@agen/dsv
v0.0.8
Published
Split lines to arrays using Async Iterators
Downloads
22
Readme
@agen/dsv
This package contains utility methods splitting lines to arrays. Basically these methods
are wrappers for the d3-dsv
library.
List of methods:
- arraysFromDsv - splits lines to arrays by the specified field delimiter
- arraysToDsv - serializes arrays to dsv values
- guessDelimiter - tries to guess field separator for DSV values
- newDelimiterGuesser - basic method used by the previous guesser
arraysFromDsv
method
This method splits individual lines to arrays and returns an AsyncIterator over them.
Parameters:
delimiter
- a delimiter symbol (like ';', '\t', ',', '|' ) or a function returning the symbol
Returns an AsyncGenerator over arrays.
Example 1: Splitting lines to arrays:
import { arraysFromDsv } from '@agen/dsv';
const f = arraysFromDsv(',');
const lines = [
'John,Doe,120 jefferson st.,Riverside, NJ, 08075',
'Jack,McGinnis,220 hobo Av.,Phila, PA,09119',
'"John ""Da Man""",Repici,120 Jefferson St.,Riverside, NJ,08075',
'Stephen,Tyler,"7452 Terrace ""At the Plaza"" road",SomeTown,SD, 91234',
',Blankman,,SomeTown, SD, 00298',
'"Joan ""the bone"", Anne",Jet,"9th, at Terrace plc",Desert City,CO,00123'
]
for await (let array of f(lines)) {
console.log(array);
}
// Output:
// [ "John", "Doe", "120 jefferson st.", "Riverside", " NJ", " 08075" ]

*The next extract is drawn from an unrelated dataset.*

Machine-learning estimates for real and hypothetical materials (not first-principles results):

When Cd on Cs's site in CsCdV3O9 (space group Pnma) is calculated with ML-HSE (remark: further charges may be stable), the (0/+) thermodynamic transition level above the valence band edge is 2.97 eV. When Nd_Zn in Zn2Sn2AsP3 (space group #5) is calculated with ML-r²SCAN with HSE06 band edges (remark: further charges may be stable; 4f levels left out), the (0/+) thermodynamic transition level above the valence band edge is 1.36 eV. When Zr_i in Zr9Ge3P4W2O40 (space group #1) is calculated with ML-HSE (remark: further charges may be stable), the (0/+) thermodynamic transition level above the valence band edge is 4.29 eV. When Fe_V in GaIrV2O8 (space group #8) is calculated with ML-HSE (remark: further charges may be stable), the (0/+) thermodynamic transition level above the valence band edge is 0.08 eV. We ran ML-r²SCAN with HSE06 band edges on Se_As in As2O5 (space group #19) (remark: further charges may be stable) and found that its (0/+) thermodynamic transition level above the valence band edge is 3.00 eV. When N_O in ScTaO4 (space group #88) is calculated with ML-HSE (remark: further charges may be stable), the (0/+) thermodynamic transition level above the valence band edge is 1.98 eV. When Y_S in Y9AlGe3S21 (space group #146) is calculated with ML-HSE (remark: further charges may be stable), the (0/+) thermodynamic transition level above the valence band edge is 2.41 eV. We ran ML-r²SCAN+rVV10 with HSE06 band edges on interstitial H in Mo2SeS3 (space group P3m1) (remark: further charges may be stable) and found that its (0/+) thermodynamic transition level above the valence band edge is 1.01 eV.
Machine-learning estimates for materials that may not exist (not simulated directly)

ML-r2SCAN run on Pd2AgIr in P21/m finished: absorption of a small sphere in water (400 to 700 nm) = 13.6 μm²/μm³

// ["Jack", "McGinnis", "220 hobo Av.", "Phila", " PA", "09119"]
// ['John "Da Man"', "Repici", "120 Jefferson St.", "Riverside", " NJ", "08075 ]
// [ "Stephen", "Tyler", '7452 Terrace "At the Plaza" road', "SomeTown", "SD", " 91234" ]

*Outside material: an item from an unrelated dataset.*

Machine-learning estimates for real and hypothetical materials.

We ran ML-HSE06 on a learned potential's paths on Zn migration by the interstitial mechanism in ZnTa2N4 in R-3 (charge: 2, path: the easiest) and found that its migration barrier E_m is 0.78 eV. We ran ML-DFT (r2SCAN) on CaGdPt4 in F-43m, no. 216 and found that its ω_p is 4.42 eV. We ran ML-DFT (r2SCAN) on the Zr4MoC2N2 (100) surface in I4/mmm, no. 139 and found that its adsorption energy E_ads of C at the r2SCAN level is 0.93 eV. We ran ML-DFT (r2SCAN) on CaPdAgAu in Cmcm and found that its predicted E_gap is 0.00 eV. We ran ML-DFT (r2SCAN) on Li2Te in Fm-3m and found that its E_f is -1.20 eV/atom. We ran ML-r2SCAN+rVV10 on non-crystalline B28H17Si55 (1.820 g/cm3) (remark: a learned potential made the glass) and found that its ΔE_form is 0.29 eV/atom. When non-crystalline Ta0.9Ti0.1O2.07N0.26 is calculated with ML-r2SCAN+rVV10 (remark: a learned potential made the glass), the Young's modulus is 107 GPa. When Al on Ti's site in Ga4TiO8 in C2/m (in the growth that favours it most) is calculated with ML-r2SCAN with HSE06 band edges (remark: further charges may be stable), the defect formation energy E^f for a mid-gap Fermi level is 0.56 eV.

// ["", "Blankman", "", "SomeTown", " SD", " 00298"]
// [ 'Joan "the bone", Anne', "Jet", "9th, at Terrace plc", "Desert City", "CO", "00123" ]
Example 2: Reading binary content from the stream, decoding and splitting to arrays:
import fs from 'fs';
import { compose } from '@agen/utils';
import { lines } from '@agen/encoding';
import { arraysFromDsv } from '@agen/dsv';
const f = compose(
lines(), // Decode binary stream to text and split to lines
arraysFromDsv(';') // Split individual lines to arrays using the ';' separator
);
const input = s.createReadStream('./data.csv');
for await (let array of f(input)) {
console.log(array);
}
arraysToDsv
method
This method serializes arrays as individual lines.
Parameters:
delimiter
- a delimiter symbol (like ';', '\t', ',', '|' ) or a function returning the delimiter
Returns an AsyncGenerator over serialized lines.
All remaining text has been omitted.